Investigation: A Best New Restaurant in Davidson, NC?!

A few weeks ago, I picked up the September issue of bon appetit eager for the reveal of America’s Best New Restaurants. As I flipped through in the office at lunch, I saw what I had more or less expected. Petit Trois in Los Angeles, Semilla in Brooklyn. Yes, yes… I have been reading blogs all year. I am on Instagram. I have seen this before…

And then. #7. Kindred. I looked at the location, stopped dead in my tracks and let out a scream that reverberated through the entire office. Davidson, NC?! WHAT?!? The tiny college town I spent four years in with only as many dining options as I could count on one hand?!? Has a top 10 restaurant?!

And then I remembered that for months, friends in the Charlotte area had been talking about some place called Kindred on Main Street. And they had been making regular pilgrimages 30 miles north to eat there. And apparently they were on to something and I was a total snob for writing them off.

Unable to get on a flight down to North Carolina anytime soon and desperate to see what the buzz was about, I quickly got to work re-creating the recipe for Eggplant and Country Ham Ragu using my fresh tomato sauce, which I had rather conveniently, although unknowingly, made the night before. 

I’ll level and say that this isn’t really a lunch hack and it’s better suited for dinner at home, but I was too proud of my college town’s achievement not to put this out in the world.

This recipe blew my mind. It starts out all sweet and innocent and then you read through the ingredient list. Eggplant. Ham. Chipotle chiles in adobo?! Cocoa powder?!? FISH SAUCE?!?! WHAT IS GOING ON HERE?! This can’t possibly work… But boy oh boy does it ever!
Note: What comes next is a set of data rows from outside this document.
Formula	Space group	System	experiment	Method	Remark	Result
ZnHfO3	Amm2, No. 38	-	-	DFT-r2SCAN	-	volume per atom 16.8 Å³ per atom
perovskite potassium trifluoromagnesate	Pm-3m, No. 221	-	volume = 12.70 Å³/atom (diffraction)	AFQMC	-	volume per atom 12.7 Å³ per atom
CsZnAs	P-6m2, No. 187	-	-	MACE-MPA-0 (machine-learned potential)	-	elastic constant C44 10.19 GPa; Poisson's ratio (Voigt–Reuss–Hill average) 0.236; polycrystalline longitudinal sound velocity 3.151 km s⁻¹; isotropic aggregate VS 1.851 km s⁻¹; θD from elastic constants 192.5 K
CoFI	P21/m, No. 11	-	-	BEEF-vdW	-	softest optical mode frequency at q = 0 (negative if unstable) 42.16 cm^-1
PbF4	I41/amd	-	-	DFT-r2SCAN	-	static k value 9.1
In2B2PSb3	P3m1, No. 156	-	-	DFT-HSE06	without LO-TO splitting	top zone-centre optical mode 651 cm^-1
K3NbS4	I-43m	-	-	PET-OMAD-S (machine-learned potential)	-	volume per atom 28.2 Å³ per atom
W2GaC	P63/mmc, No. 194	-	-	PET-OMat-S (machine-learned potential)	without LO-TO splitting	top zone-centre optical mode 596 cm^-1
Hf2PtNiGe2	R3m, No. 160	using the Ti2PtNiGe2 cell parameters	-	DFT-PBEsol	-	softest optical mode frequency at q = 0 (negative if unstable) 97.51 cm^-1
LuTaO4 (lutetium orthotantalate)	I-4m2, No. 119	-	-	DFT-HSE06	-	calculated bandgap 4.15 eV
tetragonal zirconium oxide sulfide	P4/nmm, No. 129	-	ZrOS (P213): volume = 15.40 Å³/atom (diffraction)	DFT-PBEsol	-	volume per atom 13.4 Å³ per atom
KH2N	P21/m, No. 11	-	highest zone-centre phonon = 3253 cm⁻¹ (powder, 295 K, ATR FT-IR)	DFT-r2SCAN	without LO-TO splitting	top zone-centre optical mode 3440 cm^-1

First-principles data

Task: estimate the DFT (PBEsol) result for Ti2N2S (Cmc21) (-1% uniaxial strain along [001]).
Answer: calculated band gap E_g 1.33 eV

Q: What does SevenNet-l3i5 (machine-learned potential) give for NbIr3Ga2 (P4/mmm) (at 5 GPa)?
A: The single-crystal elastic constant C44 is 45.11 GPa, the Poisson's ratio ν_H in the Hill approximation is 0.404, the longitudinal wave velocity of the polycrystalline aggregate is 4.591 km s⁻¹, the speed of sound (shear waves, polycrystal) is 1.839 km s⁻¹ and the Debye characteristic temperature from elastic data is 252.7 K.

Q: What does DD-r2SCANH give for YAl₃N₄ (R3m, #160)?
A: The calculated band gap E_g is 4.22 eV.

Q: What does PET-OMAD-S+D3(BJ) (machine-learned potential) give for Sb₄Se₃ (R-3m, #166)?
A: The Hill-averaged shear modulus G_H is 19.17 GPa, the Hill-averaged Young's modulus is 50.82 GPa, the single-crystal elastic constant C11 is 74.75 GPa, the single-crystal elastic constant C12 is 29.42 GPa, the single-crystal elastic constant C13 is 43.09 GPa and the single-crystal elastic constant C33 is 56.91 GPa.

Formula; Symmetry; Case; measured; Functional; Remark; Result
(100)-oriented rutile HfO2 surface; -; 4.9 Å thick layer; bulk HfO2 (P21/c): band gap = 5.9 eV; HSE06@PBE; -; calculated band gap E_g 5.87 eV
HfVSe4; C2/m; sheet, 1 layer; -; rSCAN; -; "mean density of states in a window of roughly ±0.2 eV centred on E_F 0.288 states/eV per atom; electron spin polarization in an energy window around E_F 66.64 %; maximum site-projected spin moment 1.389 Bohr magnetons"
(110)-oriented zinc blende CTi surface; F-43m; 6.7 Å thick layer; -; PBEsol; -; "avg. NN distance r_NN 1.965 angstrom; vertical distance between the film's topmost and bottommost nuclei 4.822 angstrom; minimum distance between any two atoms 1.956 angstrom"
cubic Al4As3P; Pm-3m; -; -; PBEsol; -; ΔE_f -0.25 eV/atom
RuCuAl4; P4/mmm; Zn substituting for Al, 3.12% Zn; -; PBEsol; -; mean density of states in a window of roughly ±0.4 eV centred on E_F 0.366 states/eV per atom
monoclinic H2LaO4Y; Pm; neutral O vacancy (V_O) (site 1 of 4), 32 atoms per supercell, pure elements as reference; -; MACE-MPA-0 (machine-learned potential); -; E_f 5.38 eV
(010)-oriented monoclinic CaO6V2 surface; C2/m; 5.5 Å thick layer; -; PBE; -; electron affinity χ 4.69 eV
orthorhombic ReS3TeV; Pmn2_1; -; -; PBE+D3(BJ); doubtful: the gap is so narrow that the bands may be inverted; CBM effective mass 0.51 m_e
(010)-oriented monoclinic Cd3Te4Zn surface; Cm; 9.0 Å thick layer; -; PBEsol; -; surface energy 0.24 J m⁻²
BrClGe4P2; -; S replacing Cl (S_Cl) in a sheet, 1/4 substitution; -; PBEsol; -; "a-axis length 3.683 angstrom; unit-cell edge length b 4.377 angstrom; vertical distance between the top and bottom atoms 8.392 angstrom; average of the 2 shortest interatomic distances from the doping site 2.320 angstrom; per-atom area change ΔA/A_0 -1.843 %"
LaLuO3; Pnma; -; -; PBE; -; ΔE_f -3.58 eV/atom
(11-20)-oriented rhombohedral AlGaNP surface; R3m; 7.1 Å thick layer; -; MS2; -; IP 5.65 eV
(100)-oriented tetragonal GeO4Si surface; P-42_1m; 8.7 Å thick layer; -; PBE; -; electron affinity χ 5.54 eV
Cu4SeSO10; Cm; -; -; MACE-MPA-0 (machine-learned potential); -; ΔE_f -0.90 eV/atom
rhombohedral GaTe; R3m; isolated sheet, 2 ML; -; LDA; doubtful; electron affinity χ 4.21 eV
(001)-oriented cubic LuN surface; Fm-3m; 9.5 Å thick layer; -; PBE; -; electron affinity χ 2.97 eV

Needless to say, I’m getting myself down to North Carolina ASAP. But in the meantime, I’ll enjoy an approximation of Kindred’s stellar food from my desk.

“College Town Hero” Eggplant and Country Ham Ragu

Serves 4

- 8 tablespoons olive oil

- 1 ½ pounds eggplant cut into ½ inch dice

- 12 slices country ham or prosciutto cotto (about 3 ounces) 

- 1 small onion, finely chopped

- 2 garlic cloves, finely chopped (or pressed)

- 1-2 canned chipotles chiles in adobo, finely chopped

- 1 tablespoon unsweetened cocoa powder

- 1 tablespoon tomato paste

- ½ cup tomato sauce (store bought is fine if you don’t have any reserved)

- 1 tablespoon fish sauce (like nam pla or nuoc nam)

- 12 ounces linguine or spaghetti

- 2 tablespoons unsalted butter

- ½ cup Parmesan, finely grated

- 3 tablespoons finely chopped parsley

The bulk of this recipe is making the ragu, so get out a large heavy pot (but not your pasta pot! You’ll need that later clean). Heat 3 tablespoons of olive oil in the pot over medium-high heat. Add half of the eggplant, season with salt and pepper and cook, stirring often, until its brown and tender (about 5-8 minutes). Transfer this to a medium bowl. Heat another 3 tablespoons of oil and repeat the same process with the other half of the eggplant and transfer that to the bowl as well.

Now heat the remaining 2 tablespoons of oil over medium heat in the pot and add the ham, onion, and garlic. Cook it, stirring occasionally, until the onion is softened (about 5 minutes).

Now add the chiles, cocoa powder, and tomato paste and stir to coat the other ingredients. Cook it, stirring frequently, until the tomato paste is really dark red and the cocoa powder smells toasty (roughly 3 minutes).

Add your tomato sauce, the eggplant and 1 cup of water and scrape the bottom of the pot for browned bits. Reduce the heat to medium-low and cook, stirring every so often, until the sauce is thick and the flavors have melded (around 25-30 minutes). Add the fish sauce and season with salt and pepper to taste.

Now the easy part. Boil a large pot of water to boil. Add your pasta and cook according to the directions (which will vary by the type and quality of pasta you bought) until al dente. Drain the pasta but reserve 2 cups of the cooking liquid.

Now add the pasta to your pot with the sauce in it. Add 2 tablespoons of butter and 1 cup of the pasta water. Bring the pot to a simmer and cook, tossing frequently, until the sauce becomes glossy and coats the pasta. Add more cooking liquid if you need to (but I didn’t).

Divide the pasta up and top it with Parmesan and parley. This is spectacular hot for dinner, but it’s also really very good at room temperature for lunch! Try it both ways! You have enough.